NIST completed its post-quantum cryptography standardisation process in August 2024, publishing three standards:

• FIPS 203 (ML-KEM) — Module-Lattice-Based Key Encapsulation Mechanism, formerly CRYSTALS-Kyber. Used for key establishment.
• FIPS 204 (ML-DSA) — Module-Lattice-Based Digital Signature Algorithm, formerly CRYSTALS-Dilithium. Used for digital signatures.
• FIPS 205 (SLH-DSA) — Stateless Hash-Based Digital Signature Algorithm, formerly SPHINCS+. Hash-based signatures as an alternative security assumption.

These algorithms are now the authoritative choice for quantum-resistant cryptography. The migration question is not whether to adopt them, but how to deploy them in WASM environments where code size, startup latency, SIMD availability, and WASI support surface all constrain implementation choices in ways they do not on native server targets.

> _WORK INSTRUCTION_:
Answer these questions from the passage on post-quantum cryptography standards.
(a) In what month and year did NIST complete its standardisation process?
(b) What was the former name of the algorithm in FIPS 204?
(c) Which four things are said to constrain implementation choices in WASM environments?

> _DATA SEGMENT_:
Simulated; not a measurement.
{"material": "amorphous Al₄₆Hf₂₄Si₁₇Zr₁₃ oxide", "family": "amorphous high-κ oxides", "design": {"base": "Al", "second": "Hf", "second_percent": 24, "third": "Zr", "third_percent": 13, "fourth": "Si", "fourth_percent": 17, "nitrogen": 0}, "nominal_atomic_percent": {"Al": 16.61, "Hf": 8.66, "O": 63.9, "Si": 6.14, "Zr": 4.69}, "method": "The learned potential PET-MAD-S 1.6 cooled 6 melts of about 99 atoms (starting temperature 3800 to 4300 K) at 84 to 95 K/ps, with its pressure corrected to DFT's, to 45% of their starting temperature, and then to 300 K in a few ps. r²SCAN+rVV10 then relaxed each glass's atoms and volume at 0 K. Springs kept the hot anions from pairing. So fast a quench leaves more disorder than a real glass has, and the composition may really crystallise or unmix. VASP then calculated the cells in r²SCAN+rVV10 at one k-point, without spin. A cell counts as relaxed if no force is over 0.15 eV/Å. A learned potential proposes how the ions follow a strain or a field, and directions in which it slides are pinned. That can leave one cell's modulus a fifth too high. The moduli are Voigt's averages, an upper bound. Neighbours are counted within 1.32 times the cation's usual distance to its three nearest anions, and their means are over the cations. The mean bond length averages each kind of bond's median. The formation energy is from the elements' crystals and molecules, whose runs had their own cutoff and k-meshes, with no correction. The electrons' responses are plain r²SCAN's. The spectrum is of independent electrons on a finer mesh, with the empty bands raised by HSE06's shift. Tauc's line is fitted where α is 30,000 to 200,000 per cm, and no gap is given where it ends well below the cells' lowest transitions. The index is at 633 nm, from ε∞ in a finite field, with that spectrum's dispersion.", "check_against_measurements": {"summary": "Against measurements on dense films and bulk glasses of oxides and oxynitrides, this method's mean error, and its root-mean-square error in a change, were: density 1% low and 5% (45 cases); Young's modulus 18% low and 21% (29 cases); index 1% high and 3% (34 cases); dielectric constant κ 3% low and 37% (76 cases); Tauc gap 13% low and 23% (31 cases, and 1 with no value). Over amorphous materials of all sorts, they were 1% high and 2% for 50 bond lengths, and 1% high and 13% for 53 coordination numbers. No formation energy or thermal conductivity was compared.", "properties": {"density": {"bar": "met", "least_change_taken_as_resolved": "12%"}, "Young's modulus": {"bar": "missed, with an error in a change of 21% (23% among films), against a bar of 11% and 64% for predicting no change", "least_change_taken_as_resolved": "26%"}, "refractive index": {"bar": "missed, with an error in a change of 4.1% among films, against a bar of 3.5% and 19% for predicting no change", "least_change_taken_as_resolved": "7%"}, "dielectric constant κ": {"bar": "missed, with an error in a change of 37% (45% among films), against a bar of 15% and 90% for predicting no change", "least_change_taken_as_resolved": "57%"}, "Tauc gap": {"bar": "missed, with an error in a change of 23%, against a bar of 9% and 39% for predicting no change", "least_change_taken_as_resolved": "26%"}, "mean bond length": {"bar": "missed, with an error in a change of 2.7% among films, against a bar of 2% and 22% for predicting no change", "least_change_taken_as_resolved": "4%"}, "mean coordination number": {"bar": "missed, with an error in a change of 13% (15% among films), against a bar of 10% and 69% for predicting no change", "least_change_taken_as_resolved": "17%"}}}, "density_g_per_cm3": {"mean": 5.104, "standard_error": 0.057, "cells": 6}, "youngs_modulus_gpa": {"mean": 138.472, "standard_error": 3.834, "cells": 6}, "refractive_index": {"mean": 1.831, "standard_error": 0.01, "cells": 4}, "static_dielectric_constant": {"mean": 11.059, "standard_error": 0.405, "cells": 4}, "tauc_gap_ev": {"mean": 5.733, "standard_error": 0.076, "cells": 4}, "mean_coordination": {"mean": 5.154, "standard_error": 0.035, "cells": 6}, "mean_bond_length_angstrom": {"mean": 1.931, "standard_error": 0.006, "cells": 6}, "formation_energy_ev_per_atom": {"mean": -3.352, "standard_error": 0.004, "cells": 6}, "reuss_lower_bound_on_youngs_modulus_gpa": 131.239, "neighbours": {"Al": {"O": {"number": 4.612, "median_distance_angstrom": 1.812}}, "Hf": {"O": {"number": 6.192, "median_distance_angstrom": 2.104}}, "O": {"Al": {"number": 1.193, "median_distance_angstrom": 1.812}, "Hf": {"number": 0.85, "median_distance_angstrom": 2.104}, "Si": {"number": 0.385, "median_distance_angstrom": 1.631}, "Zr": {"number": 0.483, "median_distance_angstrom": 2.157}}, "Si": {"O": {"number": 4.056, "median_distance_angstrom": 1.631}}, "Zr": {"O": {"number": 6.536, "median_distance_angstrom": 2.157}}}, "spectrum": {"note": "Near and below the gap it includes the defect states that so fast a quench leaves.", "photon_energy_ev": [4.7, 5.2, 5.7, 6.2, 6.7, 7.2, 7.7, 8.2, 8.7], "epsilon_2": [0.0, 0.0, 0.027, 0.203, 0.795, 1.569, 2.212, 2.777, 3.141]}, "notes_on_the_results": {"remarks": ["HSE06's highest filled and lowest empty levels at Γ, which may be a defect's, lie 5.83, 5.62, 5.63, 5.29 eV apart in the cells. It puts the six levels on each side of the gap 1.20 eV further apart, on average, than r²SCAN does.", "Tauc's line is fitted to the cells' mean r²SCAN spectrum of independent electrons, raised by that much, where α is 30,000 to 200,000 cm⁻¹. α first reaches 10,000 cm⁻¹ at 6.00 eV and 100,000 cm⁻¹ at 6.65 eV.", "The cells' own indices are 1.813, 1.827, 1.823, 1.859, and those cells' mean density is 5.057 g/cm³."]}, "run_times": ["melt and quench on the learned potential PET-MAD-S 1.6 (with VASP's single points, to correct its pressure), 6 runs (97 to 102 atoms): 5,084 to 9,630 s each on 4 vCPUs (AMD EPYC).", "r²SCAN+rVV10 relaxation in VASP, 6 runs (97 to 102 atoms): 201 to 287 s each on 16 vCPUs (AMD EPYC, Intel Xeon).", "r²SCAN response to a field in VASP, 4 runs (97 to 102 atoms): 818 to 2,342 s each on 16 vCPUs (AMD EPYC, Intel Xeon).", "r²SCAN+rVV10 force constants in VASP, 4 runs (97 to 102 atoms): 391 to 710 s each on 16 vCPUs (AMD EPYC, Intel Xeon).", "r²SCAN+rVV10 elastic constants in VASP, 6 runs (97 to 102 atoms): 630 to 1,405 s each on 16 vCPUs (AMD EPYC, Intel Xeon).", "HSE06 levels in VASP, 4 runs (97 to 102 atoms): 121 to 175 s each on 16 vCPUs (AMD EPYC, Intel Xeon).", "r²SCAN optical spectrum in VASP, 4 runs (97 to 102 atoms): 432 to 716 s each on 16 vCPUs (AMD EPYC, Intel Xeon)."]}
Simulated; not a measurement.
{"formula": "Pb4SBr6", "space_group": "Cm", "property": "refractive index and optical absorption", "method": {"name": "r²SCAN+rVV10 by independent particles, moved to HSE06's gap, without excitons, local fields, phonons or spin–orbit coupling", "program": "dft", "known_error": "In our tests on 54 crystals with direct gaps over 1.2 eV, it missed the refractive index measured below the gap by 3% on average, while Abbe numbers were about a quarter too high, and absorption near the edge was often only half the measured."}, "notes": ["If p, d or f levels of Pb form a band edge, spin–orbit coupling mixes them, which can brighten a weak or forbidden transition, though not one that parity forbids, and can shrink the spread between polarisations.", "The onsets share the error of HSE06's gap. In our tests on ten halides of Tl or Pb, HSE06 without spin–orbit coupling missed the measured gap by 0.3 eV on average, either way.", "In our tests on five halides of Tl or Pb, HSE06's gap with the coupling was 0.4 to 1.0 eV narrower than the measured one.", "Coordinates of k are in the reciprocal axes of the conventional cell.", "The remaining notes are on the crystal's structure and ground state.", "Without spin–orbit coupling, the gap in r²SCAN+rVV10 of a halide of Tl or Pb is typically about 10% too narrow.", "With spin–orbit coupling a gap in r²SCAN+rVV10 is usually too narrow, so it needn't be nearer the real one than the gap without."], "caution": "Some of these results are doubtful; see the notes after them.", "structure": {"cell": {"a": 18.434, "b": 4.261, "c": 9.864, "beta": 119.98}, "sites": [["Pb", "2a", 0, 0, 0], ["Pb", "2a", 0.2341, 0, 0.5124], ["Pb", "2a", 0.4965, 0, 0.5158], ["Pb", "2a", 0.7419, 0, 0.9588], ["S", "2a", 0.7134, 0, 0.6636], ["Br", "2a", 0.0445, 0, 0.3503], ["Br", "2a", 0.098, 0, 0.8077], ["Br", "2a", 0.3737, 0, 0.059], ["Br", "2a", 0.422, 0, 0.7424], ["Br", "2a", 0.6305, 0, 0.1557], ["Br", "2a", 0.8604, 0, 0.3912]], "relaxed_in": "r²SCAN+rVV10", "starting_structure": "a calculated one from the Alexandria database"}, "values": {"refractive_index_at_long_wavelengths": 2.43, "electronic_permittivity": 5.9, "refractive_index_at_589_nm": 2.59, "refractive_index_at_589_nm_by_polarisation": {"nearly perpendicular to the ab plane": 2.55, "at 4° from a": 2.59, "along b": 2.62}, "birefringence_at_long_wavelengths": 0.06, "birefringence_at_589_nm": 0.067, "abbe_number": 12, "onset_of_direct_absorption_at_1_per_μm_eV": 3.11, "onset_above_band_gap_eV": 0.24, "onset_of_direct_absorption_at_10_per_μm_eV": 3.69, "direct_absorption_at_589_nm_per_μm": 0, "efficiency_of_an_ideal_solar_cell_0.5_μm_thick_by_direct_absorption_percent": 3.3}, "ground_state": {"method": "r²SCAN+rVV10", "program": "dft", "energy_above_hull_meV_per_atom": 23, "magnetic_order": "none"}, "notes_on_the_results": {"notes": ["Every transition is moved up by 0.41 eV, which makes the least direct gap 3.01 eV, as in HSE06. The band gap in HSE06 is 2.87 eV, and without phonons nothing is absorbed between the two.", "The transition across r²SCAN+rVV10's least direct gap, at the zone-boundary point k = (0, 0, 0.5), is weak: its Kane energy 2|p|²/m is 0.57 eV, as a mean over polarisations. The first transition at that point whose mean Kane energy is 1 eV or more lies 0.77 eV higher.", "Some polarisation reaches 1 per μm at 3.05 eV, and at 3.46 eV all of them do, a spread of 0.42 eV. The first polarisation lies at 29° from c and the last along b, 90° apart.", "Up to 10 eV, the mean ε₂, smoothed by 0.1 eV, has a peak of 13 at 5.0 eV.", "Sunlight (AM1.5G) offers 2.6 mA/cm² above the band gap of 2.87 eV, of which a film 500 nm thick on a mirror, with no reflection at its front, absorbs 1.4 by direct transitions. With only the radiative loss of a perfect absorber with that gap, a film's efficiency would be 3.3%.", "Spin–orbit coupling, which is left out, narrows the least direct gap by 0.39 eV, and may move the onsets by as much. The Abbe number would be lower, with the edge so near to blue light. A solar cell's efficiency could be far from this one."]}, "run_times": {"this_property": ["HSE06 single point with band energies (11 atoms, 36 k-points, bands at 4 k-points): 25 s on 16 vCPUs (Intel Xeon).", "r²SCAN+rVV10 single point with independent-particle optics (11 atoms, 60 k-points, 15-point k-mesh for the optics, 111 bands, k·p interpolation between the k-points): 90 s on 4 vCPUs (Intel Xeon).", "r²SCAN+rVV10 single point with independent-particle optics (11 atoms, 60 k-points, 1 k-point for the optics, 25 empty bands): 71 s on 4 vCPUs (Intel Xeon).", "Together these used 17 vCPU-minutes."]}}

> _YOUR RESPONSE_:
(a) August 2024
(b) CRYSTALS-Dilithium
(c) Code size, startup latency, SIMD availability, and WASI support surface